An Empirical Implementation of the Shadow Riskless Rate

TL;DR

This paper develops a computational method to estimate the shadow riskless rate in markets without risky assets, using empirical data and advanced matrix techniques, enabling applications in asset pricing and investment analysis.

Contribution

It introduces a novel empirical approach combining PCA, SVD, and regularization to estimate the shadow riskless rate from real market data.

Findings

Successfully estimated SRR in various stock markets.

Provided insights into the drift and volatility of the state-price deflator.

Demonstrated the method's potential for asset pricing and investment decisions.

Abstract

We address the problem of asset pricing in a market where there is no risky asset. Previous work developed a theoretical model for a shadow riskless rate (SRR) for such a market in terms of the drift component of the state-price deflator for that asset universe.
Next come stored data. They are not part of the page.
Calculated properties

[r2SCAN] CaPtGe2 [Immm]: volume = 20 Å³/atom
[r2SCAN] Li8O6Ta [P-1]: volume = 9 Å³/atom
[r2SCAN] ε-NNi3: volume = 10 Å³/atom
[r2SCAN+U] B2CeNiO6 [R-3]: volume = 11 Å³/atom
[HSE06+D3] AsCdInS [R3m]: volume = 26 Å³/atom
[r2SCAN+rVV10] CaPd6Sn4 [P-6m2]: volume = 19 Å³/atom
[r2SCAN+rVV10] skutterudite Ge3Ir2Se3: volume = 20 Å³/atom
[r2SCAN+rVV10] BiSb3Se6 [P21/m]: volume = 28 Å³/atom
[r2SCAN] SrCo2Ga3 [Cmcm]: volume = 17 Å³/atom
[r2SCAN] Nb4GaB [Cmcm]: volume = 15 Å³/atom
[r2SCAN+rVV10] BiLaS3 [P21/m]: volume = 26 Å³/atom
[r2SCAN+rVV10] claudetite II (As2O3): volume = 16 Å³/atom [experiment: volume 15.30 Å³/atom (diffraction)]
[r2SCAN] AuLaO3 [P21/c]: volume = 15 Å³/atom [experiment: AuLaO3 (Pbcm): volume 15.02 Å³/atom (diffraction)]
[r2SCAN+rVV10] Bi4CaO9 [Cmc21]: volume = 14 Å³/atom
[r2SCAN+U] BaCuF7Zn [P21/c]: volume = 13 Å³/atom
[r2SCAN] C4Ta3Zr [I4/mmm]: volume = 12 Å³/atom
[r2SCAN] ZnWO4 [P2/c]: volume = 11 Å³/atom [experiment: volume 11.03 Å³/atom (diffraction)]
[vdW-DF3-opt2] Pt2InSe3 [P-3m1]: volume = 22 Å³/atom
[HSE06] BeHgSe2 [I-42d]: volume = 22 Å³/atom
[r2SCAN] Ir2SrTa2 [I4/mmm]: volume = 21 Å³/atom
[r2SCAN] BiMg2O6P [Pnma]: volume = 12 Å³/atom [experiment: volume 12.25 Å³/atom (diffraction)]
[r2SCAN] Y4NiAu3 [Amm2]: volume = 23 Å³/atom
[r2SCAN+rVV10] NbO8Ti3 [P2/m]: volume = 11 Å³/atom
[r2SCAN+rVV10] Se3Sr4 [R-3m]: volume = 34 Å³/atom
[HSE06] CdCu2SSe3Si [Pmn21]: volume = 22 Å³/atom
[PBE0] BaMgO2 [P3121]: volume = 17 Å³/atom
[r2SCAN] Pt3Si5Sr2 [Ibam]: volume = 18 Å³/atom
[r2SCAN+rVV10] Mg3MnTe4 [P-3m1]: volume = 26 Å³/atom
[HSE06] Sr2Ge3O8 [C2/m]: volume = 13 Å³/atom
[r2SCAN] Ca2Ga3Ge [P3m1]: volume = 23 Å³/atom
[r2SCAN] CaAl2O4 [P21/m]: volume = 10 Å³/atom [experiment: CaAl2O4 (P21/c): volume 12.76 Å³/atom (diffraction)]
[HSE06] InAlSe2 [I4/mcm]: volume = 26 Å³/atom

Assuming asset prices are modeled by correlated geometric Brownian motion, in this work we develop a computational approach to estimate the SRR from empirical datasets. The approach employs: principal component analysis to model the effects of the individual Brownian motions; singular value decomposition to capture the abrupt changes in condition number of the linear system whose solution provides the SRR values; and a regularization to control the rate of change of the condition number. Among other uses (e.g., for option pricing, developing a term structure of interest rate), the SRR can be employed as an investment discriminator between asset classes. We apply the computational procedure to markets consisting of groups of stocks, varying asset type and number. The theoretical and computational analysis provides not only the drift, but also the total volatility of the state-price deflator. We investigate the time trajectory of these two descriptive components of the state-price deflator for the empirical datasets.